She is absolutely OBSESSED with these books. I think they go on to poetry when the winter break ends. I'm anxious to see how that goes.

Anonymous said...

How about Catcher in the Rye or One Flew Over the Cookoo's Nest or Brave New World? Something "alternative," if you will, not necessarily part of the canon, but still great literature.

Katie said...

For me, it was definitely the teachers that made me love or hate a book. My freshman year, I was introduced to Shakespeare (Romeo & Juliet) and Dickens (A Tale of Two Cities). I loved both, wholeheartedly - taught to me by a teacher I ADORED. Sophomore year, I skimmed through To Kill a Mockingbird, A Separate Peace, and Les Miserables and felt apathetic about all of them... my teacher was horrible - in her 60s, sick of high school kids, and just biding her time until she could retire.

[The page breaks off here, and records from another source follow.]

Relaxed structures: I4/mmm Hf3Te2(001) on P-3m1 PtSe2(0001)

11 cells of Hf3Te2(001) on 12 of PtSe2(0001), with [3-10] along [11-20]; the film is strained by +1.4% and −4.2% in the plane and +1.3% along its normal. The learned potential PET-MAD placed the film on the substrate, for up to three pairs of terminations. DFT then relaxed up to 6 Å on each side of the interface, with the rest of the substrate held and the rest of the film rigid, and the same atoms of each slab alone.

The interface (66 Hf, 36 Pt, 72 Se and 44 Te atoms), relaxed in r2SCAN+rVV10:
218
Lattice="-11.1908 0 0 3.7303 -12.9221 0 0 0 44.8" pbc="T T F"
Se -5.59 -11.846 6.506
Se -1.86 -11.846 6.506
Se 1.87 -11.846 6.506
Se -7.455 -8.616 6.506
Se -3.725 -8.616 6.506
Se 0.005 -8.616 6.506
Se -9.32 -5.385 6.506
Se -5.59 -5.385 6.506
Se -1.86 -5.385 6.506
Se -7.455 -2.155 6.506
Se -3.725 -2.155 6.506
Se 0.005 -2.155 6.506
Pt -5.59 -9.693 7.811
Pt -1.86 -9.693 7.811
Pt 1.87 -9.693 7.811
Pt -7.455 -6.462 7.811
Pt -3.725 -6.462 7.811
Pt 0.005 -6.462 7.811
Pt -9.32 -3.232 7.811
Pt -5.59 -3.232 7.811
Pt -1.86 -3.232 7.811
Pt -11.186 -0.001 7.811
Pt -7.455 -0.001 7.811
Pt -3.725 -0.001 7.811
Se -7.458 -10.769 9.098
Se -3.728 -10.769 9.098
Se 0.003 -10.769 9.098
Se -5.593 -7.539 9.098
Se -1.863 -7.539 9.098
Se 1.868 -7.539 9.098
Se -7.458 -4.309 9.098
Se -3.728 -4.309 9.098
Se 0.003 -4.309 9.098
Se -9.323 -1.078 9.098
Se -5.593 -1.078 9.098
Se -1.863 -1.078 9.098
Se -5.595 -11.845 11.798
Se -1.865 -11.845 11.798
Se 1.865 -11.845 11.798
Se -7.461 -8.615 11.798
Se -3.73 -8.615 11.798
Se 0 -8.615 11.798
Se -9.326 -5.384 11.798
Se -5.595 -5.384 11.798
Se -1.865 -5.384 11.798
Se -7.461 -2.154 11.798
Se -3.73 -2.154 11.798
Se 0 -2.154 11.798
Pt -5.595 -9.692 13.1
Pt -1.865 -9.692 13.1
Pt 1.865 -9.692 13.1
Pt -7.461 -6.461 13.1
Pt -3.73 -6.461 13.1
Pt 0 -6.461 13.1
Pt -9.326 -3.231 13.1
Pt -5.595 -3.231 13.1
Pt -1.865 -3.231 13.1
Pt -7.461 0 13.1
Pt -3.73 0 13.1
Pt 0 0 13.1
Se -7.461 -10.768 14.403
Se -3.73 -10.768 14.403
Se 0 -10.768 14.403
Se -5.595 -7.538 14.403
Se -1.865 -7.538 14.403
Se 1.865 -7.538 14.403
Se -7.461 -4.307 14.403
Se -3.73 -4.307 14.403
Se 0 -4.307 14.403
Se -9.326 -1.077 14.403
Se -5.595 -1.077 14.403
Se -1.865 -1.077 14.403
Se -7.458 -2.156 17.043
Se -0.015 -2.15 17.041
Se -5.598 -11.833 17.076
Se -1.85 -11.835 17.074
Se 1.875 -11.826 17.088
Se -7.453 -8.617 17.112
Se -3.731 -8.629 17.096
Se 0.014 -8.628 17.098
Se -9.326 -5.41 17.067
Se -5.608 -5.395 17.078
Se -1.88 -5.406 17.06
Se -3.74 -2.144 17.055
Pt -9.333 -3.236 18.318
Pt -5.601 -3.229 18.346
Pt -1.878 -3.236 18.329
Pt -7.454 -0.002 18.338
Pt 0.009 -12.918 18.361
Pt -5.591 -9.698 18.397
Pt -1.857 -9.697 18.383
Pt 1.876 -9.691 18.403
Pt -7.465 -6.462 18.387
Pt -3.741 -6.469 18.368
Pt -0.006 -6.469 18.363
Pt 0.001 -0.003 18.358
Se -0.015 -4.3 19.629
Se -9.316 -1.097 19.626
Se -5.589 -1.073 19.648
Se -7.449 -10.791 19.71
Se -3.716 -10.792 19.68
Se 0.014 -10.774 19.698
Se -5.599 -7.538 19.71
Se -1.877 -7.534 19.682
Se 1.855 -7.523 19.707
Se -7.477 -4.285 19.657
Se -3.739 -4.31 19.659
Se -1.861 -1.101 19.659
Te 1.965 -12.508 23.013
Te -1.436 -11.345 23.013
Te -4.819 -10.166 23.029
Te -8.206 -8.989 23.017
Te -0.401 -7.815 23.015
Te -3.788 -6.639 23.008
Te -7.186 -5.472 23.031
Te 0.62 -4.287 23.047
Te -2.772 -3.11 23.011
Te -6.179 -1.951 23.031
Te -9.567 -0.765 23.055
Hf -3.629 -12.517 24.384
Hf -7.024 -11.336 24.378
Hf 0.778 -10.163 24.362
Hf -2.608 -8.991 24.368
Hf -5.998 -7.817 24.369
Hf 1.8 -6.642 24.378
Hf -1.592 -5.465 24.372
Hf -4.979 -4.294 24.367
Hf -8.374 -3.119 24.394
Hf -0.581 -1.938 24.383
Hf -3.968 -0.766 24.363
Hf 1.959 -12.508 26.092
Hf -1.42 -11.34 26.091
Hf -4.816 -10.162 26.096
Hf -8.208 -8.99 26.093
Hf -0.405 -7.819 26.091
Hf -3.796 -6.641 26.09
Hf -7.181 -5.473 26.097
Hf 0.609 -4.293 26.102
Hf -2.784 -3.114 26.092
Hf -6.162 -1.946 26.098
Hf -9.567 -0.763 26.105
Hf -3.628 -12.514 27.825
Hf -7.019 -11.34 27.825
Hf 0.781 -10.165 27.825
Hf -2.61 -8.99 27.825
Hf -6.002 -7.815 27.825
Hf 1.798 -6.641 27.825
Hf -1.593 -5.466 27.825
Hf -4.984 -4.291 27.825
Hf -8.375 -3.117 27.825
Hf -0.576 -1.942 27.825
Hf -3.967 -0.767 27.825
Te 1.968 -12.516 29.167
Te -1.423 -11.341 29.167
Te -4.814 -10.166 29.167
Te -8.205 -8.992 29.167
Te -0.406 -7.817 29.167
Te -3.797 -6.642 29.167
Te -7.188 -5.467 29.167
Te 0.612 -4.293 29.167
Te -2.779 -3.118 29.167
Te -6.17 -1.943 29.167
Te -9.562 -0.768 29.167
Te -3.627 -12.514 32.284
Te -7.018 -11.34 32.284
Te 0.782 -10.165 32.284
Te -2.609 -8.99 32.284
Te -6 -7.816 32.284
Te 1.799 -6.641 32.284
Te -1.592 -5.466 32.284
Te -4.983 -4.291 32.284
Te -8.374 -3.117 32.284
Te -0.575 -1.942 32.284
Te -3.966 -0.767 32.284
Hf 1.969 -12.513 33.626
Hf -1.422 -11.338 33.626
Hf -4.814 -10.163 33.626
Hf -8.205 -8.989 33.626
Hf -0.405 -7.814 33.626
Hf -3.796 -6.639 33.626
Hf -7.187 -5.465 33.626
Hf 0.612 -4.29 33.626
Hf -2.779 -3.115 33.626
Hf -6.17 -1.94 33.626
Hf -9.561 -0.766 33.626
Hf -3.626 -12.515 35.341
Hf -7.017 -11.34 35.341
Hf 0.782 -10.166 35.341
Hf -2.609 -8.991 35.341
Hf -6 -7.816 35.341
Hf 1.8 -6.641 35.341
Hf -1.592 -5.467 35.341
Hf -4.983 -4.292 35.341
Hf -8.374 -3.117 35.341
Hf -0.574 -1.942 35.341
Hf -3.965 -0.768 35.341
Hf 1.969 -12.517 37.038
Hf -1.422 -11.342 37.038
Hf -4.813 -10.167 37.038
Hf -8.204 -8.993 37.038
Hf -0.405 -7.818 37.038
Hf -3.796 -6.643 37.038
Hf -7.187 -5.468 37.038
Hf 0.613 -4.294 37.038
Hf -2.778 -3.119 37.038
Hf -6.17 -1.944 37.038
Hf -9.561 -0.769 37.038
Te -3.624 -12.518 38.385
Te -7.015 -11.344 38.385
Te 0.785 -10.169 38.385
Te -2.606 -8.994 38.385
Te -5.998 -7.819 38.385
Te 1.802 -6.645 38.385
Te -1.589 -5.47 38.385
Te -4.98 -4.295 38.385
Te -8.371 -3.12 38.385
Te -0.572 -1.946 38.385
Te -3.963 -0.771 38.385

The strained slab of I4/mmm Hf3Te2(001) alone (66 Hf and 44 Te atoms), relaxed in r2SCAN+rVV10:
110
Lattice="-11.1908 0 0 3.7303 -12.9221 0 0 0 28.8" pbc="T T F"
Te 1.967 -12.512 6.702
Te -1.424 -11.338 6.702
Te -4.815 -10.163 6.702
Te -8.206 -8.988 6.702
Te -0.407 -7.813 6.702
Te -3.798 -6.638 6.702
Te -7.189 -5.464 6.702
Te 0.611 -4.289 6.702
Te -2.781 -3.114 6.702
Te -6.172 -1.94 6.702
Te -9.563 -0.765 6.702
Hf -3.628 -12.512 8.051
Hf -7.019 -11.338 8.052
Hf 0.78 -10.162 8.052
Hf -2.611 -8.988 8.052
Hf -6.002 -7.813 8.052
Hf 1.798 -6.638 8.052
Hf -1.594 -5.464 8.052
Hf -4.985 -4.289 8.052
Hf -8.375 -3.115 8.052
Hf -0.576 -1.939 8.052
Hf -3.967 -0.765 8.052
Hf 1.967 -12.51 9.77
Hf -1.424 -11.337 9.77
Hf -4.815 -10.162 9.77
Hf -8.206 -8.988 9.77
Hf -0.407 -7.812 9.77
Hf -3.798 -6.637 9.77
Hf -7.188 -5.465 9.77
Hf 0.61 -4.288 9.77
Hf -2.78 -3.114 9.77
Hf -6.173 -1.938 9.77
Hf -9.562 -0.766 9.77
Hf -3.629 -12.511 11.501
Hf -7.02 -11.337 11.501
Hf 0.78 -10.162 11.501
Hf -2.611 -8.987 11.501
Hf -6.002 -7.812 11.501
Hf 1.797 -6.638 11.501
Hf -1.594 -5.463 11.501
Hf -4.985 -4.288 11.501
Hf -8.376 -3.114 11.501
Hf -0.577 -1.939 11.501
Hf -3.968 -0.764 11.501
Te 1.967 -12.513 12.842
Te -1.424 -11.338 12.842
Te -4.815 -10.163 12.842
Te -8.206 -8.989 12.842
Te -0.406 -7.814 12.842
Te -3.798 -6.639 12.842
Te -7.189 -5.464 12.842
Te 0.611 -4.29 12.842
Te -2.78 -3.115 12.842
Te -6.171 -1.94 12.842
Te -9.563 -0.765 12.842
Te -3.628 -12.511 15.959
Te -7.019 -11.337 15.959
Te 0.781 -10.162 15.959
Te -2.61 -8.987 15.959
Te -6.001 -7.812 15.959
Te 1.798 -6.638 15.959
Te -1.593 -5.463 15.959
Te -4.984 -4.288 15.959
Te -8.375 -3.114 15.959
Te -0.576 -1.939 15.959
Te -3.967 -0.764 15.959
Hf 1.968 -12.51 17.302
Hf -1.423 -11.335 17.302
Hf -4.814 -10.16 17.302
Hf -8.206 -8.986 17.302
Hf -0.406 -7.811 17.302
Hf -3.797 -6.636 17.302
Hf -7.188 -5.462 17.302
Hf 0.611 -4.287 17.302
Hf -2.78 -3.112 17.302
Hf -6.171 -1.937 17.302
Hf -9.562 -0.763 17.302
Hf -3.627 -12.512 19.017
Hf -7.018 -11.337 19.017
Hf 0.781 -10.162 19.017
Hf -2.61 -8.988 19.017
Hf -6.001 -7.813 19.017
Hf 1.799 -6.638 19.017
Hf -1.593 -5.463 19.017
Hf -4.984 -4.289 19.017
Hf -8.375 -3.114 19.017
Hf -0.575 -1.939 19.017
Hf -3.966 -0.765 19.017
Hf 1.968 -12.514 20.713
Hf -1.423 -11.339 20.713
Hf -4.814 -10.164 20.713
Hf -8.205 -8.989 20.713
Hf -0.405 -7.815 20.713
Hf -3.797 -6.64 20.713
Hf -7.188 -5.465 20.713
Hf 0.612 -4.291 20.713
Hf -2.779 -3.116 20.713
Hf -6.17 -1.941 20.713
Hf -9.562 -0.766 20.713
Te -3.624 -12.515 22.06
Te -7.016 -11.341 22.06
Te 0.784 -10.166 22.06
Te -2.607 -8.991 22.06
Te -5.998 -7.816 22.06
Te 1.801 -6.641 22.06
Te -1.59 -5.467 22.06
Te -4.981 -4.292 22.06
Te -8.372 -3.117 22.06
Te -0.573 -1.943 22.06
Te -3.964 -0.768 22.06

Junior year, I had another wonderful teacher (but can't really remember what we read). Senior year (AP English), our teacher let us read what we wanted in a sense, but the books had to be approved by him. They had to meet a certain literary criteria. We also read a lot of essays, which I enjoyed - but again, it was a great teacher.

I later read To Kill a Mockingbird (a couple of years ago) and it's one of my favorite books. I think if a teacher can tell you why THEY love the book (and also why you should at the very least have a strong opinion about the book), you're much more likely to be engaged in reading and learning. I also think that the idea of art as a means of social change is under-taught in schools. You're told to read all of these books but you should also be told WHY you're supposed to read them - how they fit into history, how they tell a greater story than what's written on the page. I didn't really get any of that until college - in high school, you don't get a lot of "why," you just get a lot of "do."